For the RCU part, how about as follows?

If this approach is reasonable, my guess would be that Frederic will pull
it into his context-tracking series, perhaps using a revert of this patch
to maintain sanity in the near term.

If this approach is unreasonable, well, that is Murphy for you!

For the x86 idle part, my feeling is still that the rcu_idle_enter()
and rcu_idle_exit() need to be pushed deeper into the code.  Perhaps
an ongoing process as the idle loop continues to be dug deeper?

							Thanx, Paul

------------------------------------------------------------------------

commit cd338be719a0a692e0d50e1a8438e1f6c7165d9c
Author: Paul E. McKenney <paulmck@kernel.org>
Date:   Tue May 17 21:00:04 2022 -0700

    rcu: Apply noinstr to rcu_idle_enter() and rcu_idle_exit()

> _Exercise set_:
1) From the RCU message, list the commit's hash, its author with email address, its date with time and offset, and its title line.
2) Does the RCU message agree with each of these statements? Answer yes or no for each one and quote the words that decide it. (a) If the approach is reasonable, the writer's guess is that Frederic will pull it into his context-tracking series. (b) The writer feels that rcu_idle_enter() and rcu_idle_exit() can stay where they are in the code. (c) The commit is dated in June 2022.

> _Information_:

DFT results

crystal & space group & case & theory & remark & result \\
\hline
CaCl$_{3}$In & Cmcm, no. 63 & - & LDA & - & calculated widest gap in the density of states around E$_{F}$ 3.216 eV; calculated highest occupied to lowest unoccupied eigenvalue gap 3.216 eV \\
BiS$_{2}$Sc & P1, no. 1 & - & r2SCAN & - & unit-cell edge length a 3.915 Å; unit cell dimension b 6.422 Å; cell parameter along the c axis 8.209 Å \\
Al$_{5}$Co$_{2}$ & P6$_{3}$/mmc, no. 194 & silver atom occupying a cobalt lattice site (12-fold site), 1-in-8 replacement & r2SCAN & - & unit-cell edge length a 7.677 Å; cell parameter along the c axis 7.603 Å; average distance from the dopant site to its 12 nearest neighbors 2.716 Å; atomic volume change ΔΩ/Ω$_{0}$ 2.971 % \\
BaPtTi & P4/nmm, no. 129 & gold atom occupying a platinum lattice site, 1-in-8 replacement & LDA & doubtful: it includes the strain energy of another functional's geometry & ΔE$_{sub}$ 1.03 eV \\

tantalum diarsenide in C2/m, uniaxially strained by +3% along [010] by PET-OMAD-S (machine-learned potential) => volume 18.0 Å3/atom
Task: estimate the HSE06 result for Ba2Mn2As2O in C2/m.
Answer: computed least direct gap 1.62 eV

Task: estimate the r2SCAN result for Mo2CrPd8 in C2/m, No. 12.
Answer: resistivity times mean free path along worst axis 21.3 ×10⁻¹⁶ Ω m²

DFT results

r²SCAN gives Rh4PbBi (F-43m) a magnetic moment per atom of 0.00 μB per atom.

r²SCAN predicts that CaThH4 (P4/mmm) has a heat of formation of -0.62 eV/atom.

As measured, ZrO2 (Fm-3m) has a volume of 11.34 Å³/atom (diffraction). r²SCAN predicts that cubic ZrO2 (Fm-3m) has a volume per atom of 11.0 Å³/atom.

r2SCAN+U+rVV10 predicts that potassium chromite (R-3m) has an electron density-of-states effective mass of 3.35 m0, a minimum energy separation to the next conduction band for states near the CBM of 0.00 eV, a smallest principal value of the conduction-band effective mass tensor of 2.02 m0, a heaviest principal electron mass of 3.89 m0, an energy separation to the next conduction band at the CBM of 0.31 eV and a hole density-of-states effective mass of 6.35 m0.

Computed values

FeLaO3 (space group #167) by SOGGA => magnetic moment 0.57 μB/atom [observed: FeLaO3 (orthorhombic perovskite, Pnma): saturation moment per atom 0.0088 μB (single crystal, in a saturating field, weak ferromagnetic moment of canted antiferromagnet, bulk)]
TiZr3O8 (space group #215), under 2.5 GPa by TM (remark: doubtful) => hole mass (harmonic mean over directions) 2.307 m_e
bct In by TM => density of states within about 0.4 eV of the Fermi level 0.435 states/eV per atom
Mo2WTaS8 (space group #8), -2.4% (100) biaxial strain by r2SCAN+D3(BJ) => longest distance from Ta to its first shell of neighbours 2.425 Å, strain normal to the (100) plane 0.816 %
BiCrTe2 (space group #166), under 3 GPa by PBEsol => lattice constant a 3.628 Å, lattice constant c 27.75 Å, density 8.128 g/cm³, mean distance to the nearest neighbour 2.726 Å, shortest distance from Bi to its first shell of neighbours 3.059 Å, longest distance from Bi to its first shell of neighbours 3.059 Å
InCs3F6 (space group #139) by HLE17 => onset of strong absorption (10 per μm) 7.462 eV, reflectance at 589 nm 3.084 %, refractive index at 589 nm 1.426, extinction coefficient at 589 nm 0.000, refractive index at 193 nm 1.557, extinction coefficient at 193 nm 0.000
La7YO12 (space group Pm) by r2SCAN => volume 15.5 Å³/atom
Pt2Rh3Co3 (space group #25) by MACE-MPA-0 (machine-learned potential) => volume 13.6 Å³/atom
AuZrPO5 (space group C2/c) by r2SCAN => mean distance from the Au site to its 3 nearest neighbours 2.292 Å
Fe3Co3Pd2 (space group P4mm) by PBEsol => density of states within about 0.2 eV of the Fermi level 0.685 states/eV per atom, spin polarisation near the Fermi level -54.94 %, largest spin moment on one atom 2.852 μB, orbital moment of the most magnetic element 0.056 μB
ZrCoMnSi2 (space group #119) by MACE-MPA-0 (machine-learned potential) => shear modulus (Hill average) 93.49 GPa, Young's modulus (Hill average) 236.0 GPa, elastic constant C11 253.7 GPa, elastic constant C12 101.6 GPa, elastic constant C13 128.4 GPa, elastic constant C33 268.4 GPa
α-SrSiO3 (space group C2/c), -1.2% uniaxial strain along [010] by r2SCAN => longest distance from Sr to its first shell of neighbours 2.730 Å, mean transverse strain 0.331 %
W4MgCaO10 (space group #38), using the CaMgV4O10 cell parameters by vdW-DF-cx => density of states within about 0.4 eV of the Fermi level 0.281 states/eV per atom
Zn3Ag5 (space group #38) by PET-OMat-S (machine-learned potential) => lowest optical phonon at the zone centre (negative if imaginary) 67.32 cm⁻¹
Pb6S5 (space group C2/m) by HSE06 (remark: doubtful: it includes the strain energy of another functional's geometry) => formation energy -0.39 eV/atom
TiNbSi4 (space group C2/m), +1.5% biaxial strain in the (001) plane by MGGAC => density of states within about 0.4 eV of the Fermi level 0.390 states/eV per atom
Na6Si2O7 (space group #12) by PBEsol => formation energy -2.15 eV/atom [observed: Na6Si2O7 (phase not stated): formation enthalpy -3632 kJ/mol (298 K)]
GaCoMnTi (space group #216), -1.6% (001) biaxial strain by mTASK => magnetic moment 1.22 μB/atom
PtCo4Mo (space group #216), +1% (001) biaxial strain by LDA => magnetic moment 0.38 μB/atom
Al2GeS (space group #122) by B1WC => computed band gap 1.87 eV
MgNiPtTi (space group #216) by r2SCAN => density of states within about 0.2 eV of the Fermi level 0.719 states/eV per atom, mean Fermi velocity 3.983 10⁵ m/s
Rb2SiSb2 (space group #72), +1% biaxial strain parallel to (010), zero out-of-plane strain by r2SCAN => energy relative to the unstrained cell 1.162 meV/atom, mean in-plane stress, positive in tension 0.462 GPa
Sn2C9Si5 (space group #160) by PBEsol => formation energy 0.79 eV/atom
Al3Ni2CoRu2 (space group #160) by PET-OMat-S (machine-learned potential) => volume 12.6 Å³/atom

> _Solutions for each task_:
1)
- Hash: cd338be719a0a692e0d50e1a8438e1f6c7165d9c
- Author: Paul E. McKenney <paulmck@kernel.org>
- Date: Tue May 17 21:00:04 2022 -0700
- Title line: rcu: Apply noinstr to rcu_idle_enter() and rcu_idle_exit()

2)
(a) Yes: "my guess would be that Frederic will pull it into his context-tracking series".
(b) No: "need to be pushed deeper into the code".
(c) No: "Tue May 17 21:00:04 2022 -0700".